NameNode RPC:       8020  → 9000 (or keep 8020 with explicit config)
NameNode Web UI: 50070 → 9870
Secondary NN: 50090 → 9868
DataNode Web UI: 50075 → 9864
DataNode transfer: 50010 → 9866
DataNode IPC: 50020 → 9867

Update core-site.xml if using the old port:

<property>
<name>fs.defaultFS</name>
<value>hdfs://namenode-host:9000</value>
</property>

Step 5: Finalize the Upgrade

Once you've validated that everything is working correctly, finalize the upgrade to reclaim the space used by the previous/ layout backup:

hdfs dfsadmin -finalizeUpgrade

Warning: After finalization, rollback is no longer possible.

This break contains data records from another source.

First-principles data

We ran DFT-PBEsol on monoclinic SnHfSiO₆ [P2] (remark: doubtful: the cell and its end members may not have kept one structure) and found that its energy relative to the composition-weighted average of SnSi₂O₆ and SnHf₂O₆ in their C222 forms is -2.212 meV/atom.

crystal & space group & system & method & result \\
\hline
A15 niobium-germanium & - & - & vdW-DF3-opt1 & mean density of states in a window of roughly ±0.4 eV centred on EF 1.110 states/eV per atom \\
La2AuZn4Al3 intermetallic & P-4m2 & - & r2SCAN+SOC & mean density of states in a window of roughly ±0.4 eV centred on EF 0.436 states/eV per atom \\
B2 rhodium aluminide & Pm-3m & Ti substitutional on Rh (TiRh), substituted fraction x = 1/16 & r²SCAN & mean density of states in a window of roughly ±0.4 eV centred on EF 0.308 states/eV per atom; spin polarisation near the Fermi level 24.40 %; net spin magnetic moment per cell 2.663 Bohr magnetons; highest spin moment of any atom 1.399 Bohr magnetons \\
Pd5SnSe (palladium tin selenide) & P4/mmm & - & rev-vdW-DF2 & mean density of states in a window of roughly ±0.4 eV centred on EF 0.574 states/eV per atom \\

Rollback Procedure (if needed)

If you encounter critical issues before finalization:

stop-dfs.sh
hdfs namenode -rollback
start-dfs.sh

This reverts the NameNode metadata to the Hadoop 2.x layout. DataNodes also need to be rolled back with the 2.x binaries.


Common Upgrade Issues

Shell Script Changes

Hadoop 3.x reworked the shell scripts. Commands like hadoop-daemon.sh are deprecated in favor of:

# Old (2.x)
hadoop-daemon.sh start datanode
# New (3.x)
hdfs --daemon start datanode

Classpath Changes

Third-party tools (Hive, HBase, Spark) that relied on Hadoop's classpath may need updated versions compatible with Hadoop 3.x. Check each ecosystem component's compatibility matrix.

YARN Timeline Service v2

YARN Timeline Service v2 requires HBase as a backend. If you relied on Timeline Service v1, plan the HBase deployment before enabling v2:

<!-- yarn-site.xml -->
<property>
<name>yarn.timeline-service.version</name>
<value>2.0f</value>
</property>

Post-Upgrade Verification

# Verify HDFS health
hdfs dfsadmin -report
hdfs fsck / -summary

# Check YARN cluster
yarn node -list
yarn application -list

# Run a test job
hadoop jar $HADOOP_HOME/share/hadoop/mapreduce/hadoop-mapreduce-examples-*.jar pi 10 100

A successful Pi estimation job confirms that HDFS and YARN are both operational end-to-end.


Summary

PhaseAction
Pre-upgradeBackup metadata, check Java 8+, audit ports
Step 1Save namespace, stop services, upgrade NameNode
Step 2Roll DataNodes one at a time
Step 3Roll ResourceManager and NodeManagers
Step 4Update config files for new default ports
Step 5Finalize upgrade (reclaims rollback space)

Upgrading Hadoop 2 to 3 is operationally straightforward when done in order. The biggest surprises tend to come from port changes and ecosystem tool compatibility — audit those before you start and the rest is mechanical.